Durant wasn't the only youngster lighting things up over the weekend; Dwight Howard was a total beast, and he didn't miss a shot all game. That's right, he went 9-for-9 from the field and a perfect 3-for-3 from the line. I bring it up because one of the biggest fantasy story lines this summer will be Howard's free-throw shooting. Howard shot just 58.5 percent from the line last season, and it wasn't just the poor shooting that hurt his owners, it was the fact that he averaged 8.1 attempts per game.

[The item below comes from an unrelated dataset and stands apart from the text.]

[harmonic transition-state theory on RPBE//rev-vdW-DF2] the reaction MoO2F* → MoO2* + F* on Mo(110) precovered with 16.9 Si per nm², 1.12 nm² cell (remark: the barrier may be too high, as the path starts above the reactants' lowest state): log10 of the reverse rate constant in s⁻¹ at 300 °C, per site at unit coverages = 0.4
[ωB97M-V/C-PCM//B3LYP-D4] splitting of the Si–N linkage of Si(OSiH₃)₃-NHSiH₃ (a molecular model of silicon oxynitride) by the F⁻ anion in aqueous media, associative pathway, 3 additional explicit waters, etchant concentration 1 mol/L (remark: this method missed its lab check): ΔG(separated reactants → reactant complex) at 25 °C = 33.9 kJ/mol, Gibbs free energy of the first transition state (Si-O bond formation and H transfer) relative to the separated reactants at 25 °C = 74.0 kJ/mol, Gibbs free energy of the first intermediate (adduct) relative to the separated reactants at 25 °C = 54.8 kJ/mol, TS2 free energy vs. free reactants (2 H transfers, 25 °C) = 82.6 kJ/mol, relative free energy at 25 °C of the adduct formed as the second intermediate, with the sum of the isolated reactants set to zero = 32.1 kJ/mol, free-energy change at 25 °C on going from the isolated reactants to the third transition state (formation of the Si-F bond) = 71.9 kJ/mol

Thing is, I think Howard has the potential to do much better in that area. It's not like he's throwing darts up there; he has good arc and decent backspin on his shot, so he's not a lost cause. He's reportedly done a lot of work on his free-throw shooting during the offseason, and it should be interesting to see if his hard work translates into an improved percentage from the stripe. If it does, Howard will actually be undervalued this year, because I guarantee people will shy away from him because of his free-throw shooting come draft day.

Sticking with the Magic, maybe the reason they were so willing to cut Darko Milicic loose was because they knew they would be able to sign Polish center Marcin Gortat. Gortat still has a little way to go on the offensive end, but he proved that his defense is up to par by averaging 3.2 blocks per game in the Pepsi Pro Summer League. I'm not expecting much this year, but the Magic are actually quite thin up front, and Gortat could end up getting some decent run here and there. He's definitely someone to keep in the back of your mind when you're looking for cheap blocks and your player queue starts dwindling at the end of your draft.

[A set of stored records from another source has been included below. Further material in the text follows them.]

## In4Se3S, 2D sheet, +4% in-plane biaxial strain
LDA results
m_h* (harmonic average over directions): 2.066 m₀

## ScAlO3 (scandium aluminate) (R32)
PBEsol results
remark: doubtful
m_h* (harmonic average over directions): 1.742 m₀

## B4N3P (Cm), -0.75% (001) biaxial strain
r2SCAN results
m_h* (harmonic average over directions): 0.332 m₀
strain-induced change in total energy: 1.932 meV per atom
half-trace of the in-plane stress tensor (compression negative): -5.226 GPa

## Ti3HfO8 (C222), -3% biaxial (001) strain at constant perpendicular cell length
GFN1-xTB (tight binding) results
remark: doubtful
m_h* (harmonic average over directions): 2.764 m₀

## zinc metagermanate ilmenite
PBE results
m_h* (harmonic average over directions): 2.634 m₀

## Al2ScGaO6 (R3), -0.8% (11-20) biaxial strain
PBE results
remark: doubtful
m_h* (harmonic average over directions): 1.737 m₀

## BiLi2SbO6 (R3), +1.6% (0001) biaxial strain
PBEsol results
remark: doubtful
m_h* (harmonic average over directions): 3.354 m₀

## HfMgK2O4 (C2/m), uniaxially strained by +2% along [001]
WC results
m_h* (harmonic average over directions): 2.014 m₀

## Ta2NaKO6 (P4/mmm)
PW91 results
remark: doubtful
m_h* (harmonic average over directions): 1.607 m₀

## WAs2O7 (P21/c), +0.8% biaxial strain in the (010) plane
PBE results
remark: doubtful
m_h* (harmonic average over directions): 2.175 m₀

## GaInO3 (Cm), uniaxially strained by -3.6% along [010]
PBE results
m_h* (harmonic average over directions): 3.760 m₀
strain-induced change in total energy: 9.759 meV per atom
σ (uniaxial, tension positive): -7.013 GPa

## Sc3BN4 (Cmc2_1)
PBE results
m_h* (harmonic average over directions): 1.165 m₀

## Al2Ga2InN5 (Cm)
LDA results
remark: doubtful
m_h* (harmonic average over directions): 1.017 m₀

## Ta3VO10 (Pm)
PBE+U results
remark: doubtful
m_h* (harmonic average over directions): 2.531 m₀

## YNbO4 (yttrium niobate) (P-4m2), under 4 GPa
revTPSS results
remark: doubtful
m_h* (harmonic average over directions): 1.338 m₀

## AlIn5P5As (P3m1)
PBEsol results
m_h* (harmonic average over directions): 0.141 m₀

As long as we're on the topic of sleeper big men, how about Seattle's Robert Swift? Swift would have been a nice sleeper last season had he not torn his ACL just before the season started, but now he'll qualify as a deep sleeper because many will forget the nice promise he showed when he averaged 7.8 points, 6.9 rebounds and 1.7 blocks in 20 starts for the Sonics back in 2005-06. Despite the year of missed time, Swift is still just 21 years old, and he's even added some nice bulk to his previously wiry frame, reportedly weighing in at a solid 280 pounds. The 7-footer will face some competition in the form of Johan Petro, Mouhamed Sene and the newly acquired Kurt Thomas, but Swift is the guy the Sonics want to see succeed as they are priming him to be part of their future core along with Kevin Durant and Jeff Green. There is quite a bit of upside here, especially in the shot-blocking department, so be sure to keep an eye on his progress during training camp.

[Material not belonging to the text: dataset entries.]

Calculated properties

In the lab, Tl2Ba2CaCu2O8 (I4/mmm) shows a density of 7.46 g/cm³ (2212, theoretical density of ideal crystal). With r2SCAN meta-GGA, we obtain for Tl-2212 (Tl2212) a density ρ of 7.07 g/cc, a decomposition energy (negative if stable) of 29 meV/atom, an atomisation energy per atom of 4.40 eV/atom and a DOS at E_F of 0.08 per eV per atom.
Calculations on Al1 Ta3 [Pm-3n] with r2SCAN meta-GGA yield an average volume per atom of 17.4 Å^3/atom.
Calculations on Br3 Ca1 In1 [Cmcm] with G0W0 from r2SCAN yield a calculated electronic energy gap E_g in the G0W0 approximation of 4.94 eV.
With r2SCAN meta-GGA, we obtain for Fe3NiN [Pm-3m] a ΔE for the lowest-energy site swap of two unlike atoms of -0.08 eV.
With HSE06 hybrid DFT, we obtain for orthorhombic zirconium(IV) molybdate a calculated energy gap of 4.86 eV.
With r2SCAN meta-GGA, we obtain for Hf2 N3 Zr2 [C2/m] an elongation of the equilibrium crystal shape of 1.03, an ECS flatness of 1.033, an area fraction of the dominant facet family in the Wulff shape of 64 %, a Wulff-shape surface energy Σγ_hkl A_hkl/ΣA_hkl of 1.72 J m-2, a formation energy ΔE_f for a 5 nm crystallite of -1.491 eV/atom and a sphericity of the equilibrium crystal shape of 0.83.
With r2SCAN meta-GGA, we obtain for the (110) C2 Hf8 N3 surface [C2/m] an E_surf of 2.33 J m-2.
Calculations on the (001) As1 P1 Sn1 Zn1 surface [I212121] with the study of adsorption in HSE06 (starting from r2SCAN's structures) yield an energy of adsorption of CO from the Heyd–Scuseria–Ernzerhof (HSE06) functional of -0.20 eV.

The Milwaukee Bucks have a lot on their plate, trying to woo Yi Jianlian and all, but that hasn't stopped them from making some big moves this summer. Not only were they able to bring back Mo Williams, they also went out and signed former Buck Desmond Mason. Some may be wary of Williams because he's coming off a career year (and a contract year), but I'm thinking last year's breakout had much more to do with increased minutes and opportunity than anything else. Just look at his splits from the 2005-06 season, when he averaged 16.9 points, 5.8 assists, 1.7 3-pointers and 1.3 steals in 12 starts. It's a small sample size, but it definitely adds weight to the argument that Williams is for real. The addition of Mason will make life harder for Bobby Simmons, as Mason should earn the starting small forward spot due to his superior defensive talents. Simmons, if he can stay healthy, will have to settle for a reduced role with Mason around. That, however, does not mean that Mason will have much fantasy value this season. Fact is, Mason doesn't provide much other than moderate scoring ability in the fantasy game.

Now that the Washington Wizards have re-signed DeShawn Stevenson, rookie Nick Young may have to wait a little while before he has much fantasy value. It looks like Jarvis Hayes may be signing elsewhere, so Young could get some run off the bench, but it will take multiple injuries for him to be considered a fantasy option this season. Stevenson's value remains unchanged. He'll be a decent fill-in when injuries strike, but cannot be counted on as a consistent fantasy producer, not with the offense flowing through Gilbert Arenas, Caron Butler and Antawn Jamison.